Banks Head into Deep Credit Risks

Posted by BankInfo on Sun, Feb 06 2011 07:23 am

Banks' capacity to protect depositors and promote financial stability is waning, according to a quarterly Bangladesh Bank (BB) report released last week. The report shows risk-weighted capital asset ratio (RWCAR), which is an important cushion against unexpected shocks, shrunk to 7.91 percent in June 2010 for all banks, from 11.68 percent in the same period a year ago. The present ratio is much lower than the minimum regulatory requirements of 10 percent under Basel II capital adequacy framework. RWCAR or capital adequacy ratio determines the capacity of a bank in terms of meeting the time liabilities and other risks, such as credit risks and operational risks.

Simply put, a bank's capital is the backing for potential losses that protects the bank's depositors or other lenders. Banking regulators in most countries define and monitor the ratio to maintain confidence in the banking system. Local bankers blamed the rise in risky investments on infrastructure constraints, particularly the gas crisis that has turned many lending bad. A foreign banker linked the current risky situation to a dramatic credit expansion without a corresponding increase in capital. “Banks' money borrowed by industries, which are not getting gas connections for months, became risks for those banks,” said Touhidul Alam Khan, executive vice president, corporate banking division of Prime Bank.

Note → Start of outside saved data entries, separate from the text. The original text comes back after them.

Predictions of a model fitted to DFT for possibly hypothetical materials.

bilayer BiSbTe3 by ML-r2SCAN+rVV10 (remark: this method failed a lab check) -> interlayer separation energy 0.308 J/m2
CdTe (110) covered by SnO (001) by ML-r2SCAN+rVV10 (remark: this method failed a lab check) -> work of interfacial separation 0.21 J/m2
Sc4CSe3 (C2/c, #15) by ML-r2SCAN (remark: without LO-TO splitting) -> highest optical phonon frequency at Γ 515 cm-1
Ba2Al3GaPo4O16 (P-3), (10-10) surface, from the bulk band edges by ML-r2SCAN -> ionisation energy 6.27 eV
ZnCu2GeSe4 (I-42m, #121), Ge_Cu, in the growth regime where the defect forms most readily by ML-r2SCAN with HSE06 band edges (remark: further charges may be stable) -> formation energy (E_F = E_g/2) 1.61 eV
Ir (001) on rock salt-type LiF (110) by ML-r2SCAN+rVV10 with HSE06 band edges -> Schottky barrier to the conduction band 6.36 eV
Rh2Ru (I4/mmm, #139), (103) slab by ML-RPBE -> ΔE_ads(CO) at the RPBE level -1.74 eV
Pd (001) on W5Si3-type Mo5Si3 (101) by ML-r2SCAN+rVV10 (remark: this method failed a lab check) -> work of separation (WoS) 4.50 J/m2
GaAuCu2 (Pmmn, #59) by ML-HSE06 -> estimated E_g 0.00 eV
Tl(0001) on SrSnO3(001) (orthorhombic perovskite structure) by ML-r2SCAN+rVV10 with HSE06 band edges -> Schottky barrier to the conduction band 0.29 eV
Cd (0001) on Sr-terminated orthorhombic perovskite-type SrHfO3 (010) by ML-r2SCAN+rVV10 with HSE06 band edges -> Schottky barrier to the conduction band 2.66 eV
C2/m As2Te3(001) on R-3m KLaTe2(10-11) by ML-r2SCAN+rVV10 (remark: this method failed a lab check) -> work of interfacial separation 0.31 J/m2
InPt15Mg4 (P4/mmm, #123), (221) slab by ML-RPBE -> adsorption energy of atomic hydrogen at the GGA-RPBE level -0.50 eV
CsNdP4O12 (P21/c) by ML-r2SCAN -> r2SCAN electronic dielectric constant 2.61
Cu3Pd4La2 (C2/m, #12), (20-1) slab by ML-r2SCAN -> energy of hydrogen adsorption with the regularized-restored SCAN (r²SCAN) functional -0.61 eV
Mn2La2SiB5 (P3m1, #156) by ML-r2SCAN -> bulk modulus K 114 GPa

Latest BB data shows the RWCAR for all banks came down to 7.91 percent in June 2010 from 11.68 percent in the same month of 2009. The ratio was 11.67 percent in December 2009. State-owned commercial and specialised banks are in the worst condition in maintaining the capital ratio. For state-owned commercial banks the RWCAR has gone down to 5.67 percent in June 2010 from over 9 percent six months ago. It was negative 2.56 percent for specialised banks. The ratio for private commercial banks (PCBs) stood at 8.69 percent in June 2010, down from over 12 percent a year ago. It was 10.38 percent for PCBs in June 2004.

Although the ratio for foreign commercial banks (FCBs) still remains well above the minimum regulatory requirements, it went down to 16.71 percent at the end of June 2010 from 28.13 percent six months ago and 28.26 percent a year ago. “Any credit expansion without the corresponding rise in capital will increase the risk,” said a senior banker. He said banks' volume of lending has increased without supporting the adequate capital requirement. “The gas crisis cannot be the only reason. It has been a problem for the past few years and banks were lending considering the issue,” said the banker requesting anonymity.

Monzur Hossain, a research fellow of Bangladesh Institute of Development Studies, said: “Banks should strengthen the credit risk management, which is yet to get momentum."